Copy the records below word for word, leaving out nothing.

### Data records:

....

DFT results

Y2Se2Te in Immm / hybrid DFT (HSE06) / V/N 32 Å³/atom
Mg2Cd2SeS3 in P1 / OFR2 / V/N 23 Å³/atom
CInMoTi in No. 187 / BLYP / V/N 16 Å³/atom
1T-TaS2 in P-3m1, +3.6% uniaxial strain along [11-20] / vdW-DF3-opt1 / V/N 19 Å³/atom [experiment: unstrained TaS2 (Fmm2): volume = 35.06 Å³/atom (diffraction)]
Cu₅Rh in No. 155 / PET-OMAD-S (machine-learned potential) / V/N 12 Å³/atom
AsZr₂ in No. 129 / DFT-LDA / V/N 19 Å³/atom
DyMn₂Si₂ in No. 139 / TM / V/N 15 Å³/atom
GeSi₉Sn₂ in No. 156, -1.2% uniaxial strain along [0001] / GFN1-xTB (tight binding) / V/N 23 Å³/atom
Mo₂Rh₅W in No. 38 / MACE-MPA-0 (machine-learned potential) / V/N 15 Å³/atom
AlLa₃O in No. 123 / LAK / V/N 26 Å³/atom
scheelite-type calcium molybdate in No. 88 / SCAN / V/N 13 Å³/atom [experiment: volume = 12.99 Å³/atom (298 K, diffraction)]
InGa2AlO6 in R-3, +0.75% biaxial strain in the (0001) plane / DFT (r2SCAN) / V/N 11 Å³/atom
AlCoCuTa in No. 216 / B3PW91 / V/N 13 Å³/atom
CsHO in No. 36 / SevenNet-0 (machine-learned potential) / V/N 19 Å³/atom
AgAsCl₆Li in No. 5 / DFT (r2SCAN) / V/N 26 Å³/atom
pyrite-type silica in No. 205 / PBE0 / V/N 7 Å³/atom [experiment: SiO2 (P3221): volume = 12.56 Å³/atom (diffraction)]
PdRuSi₂ in No. 123 / PET-OMAD-S (machine-learned potential) / V/N 13 Å³/atom
Al₃As₃InP in No. 25 / DFT (PBEsol) / V/N 23 Å³/atom
As₃S₆Sc in No. 160 / PET-OMAD-S+D3(BJ) (machine-learned potential) / V/N 19 Å³/atom
monoclinic zirconia in No. 14, at 5 GPa / DFT (PBEsol) / V/N 11 Å³/atom [experiment: ZrO2 (P21/c) at ambient pressure: volume = 11.70 Å³/atom (diffraction)]
silicon carbide in No. 65, at 2 GPa / r²SCAN+D3(BJ) / V/N 14 Å³/atom [experiment: SiC (R3m) at ambient pressure: volume = 10.36 Å³/atom (diffraction)]
Ag₄GaInO₈ in No. 82 / DFT (r2SCAN) / V/N 12 Å³/atom
Al₂NiPdTa₂ in No. 12 / EAM (force field) (remark: doubtful: it relaxed to a cell whose proportions differ from the given one's by over 8%) / V/N 16 Å³/atom
SiCl3 in R-3 / HSE06+D3 / V/N 31 Å³/atom
indium monosulfide in No. 58, +1% biaxial strain in the (001) plane / DFT (r2SCAN) / V/N 25 Å³/atom [experiment: unstrained InS (Pnnm): volume = 23.29 Å³/atom (diffraction)]
NaYPoTe in R-3m / PET-MAD-S 1.6+D3(BJ) (machine-learned potential) / V/N 32 Å³/atom
Co₂FeMn in No. 123 / PET-OMat-S (machine-learned potential) / V/N 12 Å³/atom
SSc₂ in No. 194 / rMS-RPBEl / V/N 21 Å³/atom
Mg2Rh in I4/mcm / BEEF-vdW / V/N 19 Å³/atom
HfTi2N in Cmmm / DFT (PBEsol) / V/N 14 Å³/atom
CaGePt in No. 44, at 1.5 GPa / SevenNet-0 (machine-learned potential) / V/N 20 Å³/atom [experiment: CaGePt (Pnma) at ambient pressure: volume = 19.59 Å³/atom (diffraction)]
NiPt₂Ru₅ in No. 139 / PET-OMat-S (machine-learned potential) / V/N 14 Å³/atom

....

### Solution below:
DFT results

Y2Se2Te in Immm / hybrid DFT (HSE06) / V/N 32 Å³/atom
Mg2Cd2SeS3 in P1 / OFR2 / V/N 23 Å³/atom
CInMoTi in No. 187 / BLYP / V/N 16 Å³/atom
1T-TaS2 in P-3m1, +3.6% uniaxial strain along [11-20] / vdW-DF3-opt1 / V/N 19 Å³/atom [experiment: unstrained TaS2 (Fmm2): volume = 35.06 Å³/atom (diffraction)]
Cu₅Rh in No. 155 / PET-OMAD-S (machine-learned potential) / V/N 12 Å³/atom
AsZr₂ in No. 129 / DFT-LDA / V/N 19 Å³/atom
DyMn₂Si₂ in No. 139 / TM / V/N 15 Å³/atom
GeSi₉Sn₂ in No. 156, -1.2% uniaxial strain along [0001] / GFN1-xTB (tight binding) / V/N 23 Å³/atom
Mo₂Rh₅W in No. 38 / MACE-MPA-0 (machine-learned potential) / V/N 15 Å³/atom
AlLa₃O in No. 123 / LAK / V/N 26 Å³/atom
scheelite-type calcium molybdate in No. 88 / SCAN / V/N 13 Å³/atom [experiment: volume = 12.99 Å³/atom (298 K, diffraction)]
InGa2AlO6 in R-3, +0.75% biaxial strain in the (0001) plane / DFT (r2SCAN) / V/N 11 Å³/atom
AlCoCuTa in No. 216 / B3PW91 / V/N 13 Å³/atom
CsHO in No. 36 / SevenNet-0 (machine-learned potential) / V/N 19 Å³/atom
AgAsCl₆Li in No. 5 / DFT (r2SCAN) / V/N 26 Å³/atom
pyrite-type silica in No. 205 / PBE0 / V/N 7 Å³/atom [experiment: SiO2 (P3221): volume = 12.56 Å³/atom (diffraction)]
PdRuSi₂ in No. 123 / PET-OMAD-S (machine-learned potential) / V/N 13 Å³/atom
Al₃As₃InP in No. 25 / DFT (PBEsol) / V/N 23 Å³/atom
As₃S₆Sc in No. 160 / PET-OMAD-S+D3(BJ) (machine-learned potential) / V/N 19 Å³/atom
monoclinic zirconia in No. 14, at 5 GPa / DFT (PBEsol) / V/N 11 Å³/atom [experiment: ZrO2 (P21/c) at ambient pressure: volume = 11.70 Å³/atom (diffraction)]
silicon carbide in No. 65, at 2 GPa / r²SCAN+D3(BJ) / V/N 14 Å³/atom [experiment: SiC (R3m) at ambient pressure: volume = 10.36 Å³/atom (diffraction)]
Ag₄GaInO₈ in No. 82 / DFT (r2SCAN) / V/N 12 Å³/atom
Al₂NiPdTa₂ in No. 12 / EAM (force field) (remark: doubtful: it relaxed to a cell whose proportions differ from the given one's by over 8%) / V/N 16 Å³/atom
SiCl3 in R-3 / HSE06+D3 / V/N 31 Å³/atom
indium monosulfide in No. 58, +1% biaxial strain in the (001) plane / DFT (r2SCAN) / V/N 25 Å³/atom [experiment: unstrained InS (Pnnm): volume = 23.29 Å³/atom (diffraction)]
NaYPoTe in R-3m / PET-MAD-S 1.6+D3(BJ) (machine-learned potential) / V/N 32 Å³/atom
Co₂FeMn in No. 123 / PET-OMat-S (machine-learned potential) / V/N 12 Å³/atom
SSc₂ in No. 194 / rMS-RPBEl / V/N 21 Å³/atom
Mg2Rh in I4/mcm / BEEF-vdW / V/N 19 Å³/atom
HfTi2N in Cmmm / DFT (PBEsol) / V/N 14 Å³/atom
CaGePt in No. 44, at 1.5 GPa / SevenNet-0 (machine-learned potential) / V/N 20 Å³/atom [experiment: CaGePt (Pnma) at ambient pressure: volume = 19.59 Å³/atom (diffraction)]
NiPt₂Ru₅ in No. 139 / PET-OMat-S (machine-learned potential) / V/N 14 Å³/atom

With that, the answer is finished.